Oldham resident Philip Hardy, 24, said: “They’re quite good, this one and the one round the corner too.
“I don’t take drugs but I can quite happily enjoy the show.”
Carl Roland, 34, a store worker from Manchester, pointed out there are worse things to do to a wall: “I don’t see a problem. It’s better than crappy graffiti, it’s art.”
AKSE STRIKES BACK: A second Breaking Bad character, Hank Schrader, near The Wheatsheaf
Liam Walsh, a 20-year-old student who lives in a flat with windows overlooking the mural agrees.
“It’s brightened up a dirty wall where there was a lot of graffiti before,” he said.
He is accepting of the subject matter, saying: “People take drugs, I mean, alcohol is a drug.”
Passer-by Sally Stansfield, 45, didn’t know at first who the picture was of, but being told it was from a television show about drugs didn’t alter her attitude.
“Well that’s today’s world isn’t it,” she shrugged. “I don’t see anything wrong with it.”
But not everyone was so welcoming.
Sam Morris, 31, walks through the Northern Quarter on his way to work each morning and has been sceptical of the graffiti from the outset.
“Why are we celebrating people who create a dangerous, addictive drug?” he said. “Just because it’s fiction, doesn’t make it any less of a stupid thing to do.

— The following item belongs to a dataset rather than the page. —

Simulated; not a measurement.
{"formula": "CaIrBO5", "space_group": "P-1", "property": "band gap", "method": {"name": "HSE06, without phonons or spin–orbit coupling", "program": "dft", "known_error": "In our one test on a magnet of a 4d or 5d metal HSE06's gap was about 2 eV wider than the measured one, and in 44 magnetic insulators of 3d metals it missed by 0.7 eV on average."}, "notes": ["Whether the gap is direct is judged in the zone of the magnetic cell, which is twice as large as the crystal's primitive cell and folds its bands.", "HSE06 with spin–orbit coupling isn't set up here for magnets.", "Spin–orbit coupling, which is left out, may change this gap.", "An atomic sphere holds only a third to three quarters of a 4d or 5d ion's spin.", "The remaining notes are on the crystal's structure and ground state.", "Without a U, r²SCAN can turn an insulating oxide or halide with moments into a metal.", "The magnetic orders were compared without spin–orbit coupling, which is strong on Ir, and can change which is lowest.", "r²SCAN can give a metal moments that are too large, or that the real one lacks, and can choose the wrong order."], "caution": "Some of these results are doubtful; see the notes after them.", "values": {"band_gap_eV": 0.78, "gap_type": "indirect", "least_direct_gap_eV": 1.18, "band_gap_with_spin_orbit_eV": null, "sizes_of_the_largest_moments_within_atomic_spheres_μB": {"Ir": 0.75, "O": 0.13}}, "structure": {"cell": {"a": 5.241, "b": 5.25, "c": 6.937, "alpha": 104.21, "beta": 104.39, "gamma": 106.68}, "sites": [["Ca", "2i", 0.3356, 0.6391, 0.2927], ["Ir", "1a", 0, 0, 0], ["Ir", "1b", 0, 0, 0.5], ["B", "2i", 0.313, 0.6998, 0.7497], ["O", "2i", 0.0706, 0.9002, 0.2463], ["O", "2i", 0.1233, 0.6898, 0.8713], ["O", "2i", 0.2376, 0.415, 0.5771], ["O", "2i", 0.3309, 0.9083, 0.6396], ["O", "2i", 0.3972, 0.252, 0.105]], "relaxed_in": "r²SCAN", "starting_structure": "a calculated one from the Alexandria database"}, "ground_state": {"method": "r²SCAN", "program": "dft", "energy_above_hull_meV_per_atom": 79, "band_gap_eV": 0.0, "band_gap_with_spin_orbit_eV": 0.0, "magnetic_order": "antiferromagnetic"}, "notes_on_the_results": {"notes": ["HSE06 can hold up moments and open a false gap in a compound of a 4d or 5d metal that is really a metal, as many ruthenates and molybdates are.", "The structure was relaxed as a metal's, since r²SCAN leaves it no gap.", "The remaining notes are on the crystal's structure and ground state.", "The crystal's relaxation began in space group C2/c with 16 atoms in the primitive cell, and didn't keep that symmetry.", "Against the structure on which the magnetic orders were first compared, the lowest one's relaxation shifts atoms by up to 0.34 Å.", "Spin–orbit coupling takes the ground state's density of states at the Fermi level from 0.19 to 0.24 per eV per atom.", "By the formula's charges, its Ir has four 5d electrons, and in an octahedron spin–orbit coupling usually leaves such an ion with no moment (J = 0). So the real crystal may well have no moments on Ir, and no order of them. In our tests K₂OsBr₆ and Ba₂YIrO₆ kept their moments even with the coupling, though both are really non-magnetic (Warzanowski et al., doi:10.1103/PhysRevB.108.125120, 2023; and Hammerath et al., arXiv:1707.06027, 2017)."]}, "run_times": {"this_property": ["HSE06 single point with band energies, 3 runs (32 atoms, 60 k-points, spin-polarised): from 2.2 min (bands at 7 k-points) to 2.4 min (bands at 10 k-points) on 32 vCPUs (AMD EPYC), summing to 6.9 min.", "PBEsol+U single point, 6 runs (32 atoms, 8 k-points, spin-polarised): 11 to 13 s each on 4 vCPUs (AMD EPYC), summing to 74 s.", "PBEsol+U search for the lowest filling of the orbitals (32 atoms, 8 k-points, spin-polarised, light settings): 81 s on 4 vCPUs (AMD EPYC).", "Together these used 3.9 vCPU-hours."]}}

“Crystal meth is a very dangerous drug that ruins people’s lives, so to celebrate it as if this character is some kind of ‘hero’ in an area where it was known to be linked with the production of the drug isn’t hip or cool, it’s downright insensitive. It makes me laugh that people are foolish enough to think this is ironic in any way – it’s really not.”
DEFACED: The original Breaking Bad graffiti suffered ‘Walter Sh**e’ etchings on it
A different kind of objection came from 52-year-old Henry Walker, a Manchester resident who criticised it from an architectural perspective.
He complained: “It’s good, but it’s in the wrong spot because it doesn’t go with the atmosphere of the pub.”
However, the critics have not deterred Akse who said his current psychopaths project, which the Breaking Bad murals are part of, are just one area of his work.
He outlined his plans for the future: “A project I have in mind for nearly 10 years would be to paint Mancunian icons in the city centre.
“Manchester has so many icons to be proud of! It would be the first city on this planet to have a local graffiti artist to pay tribute to its great people.”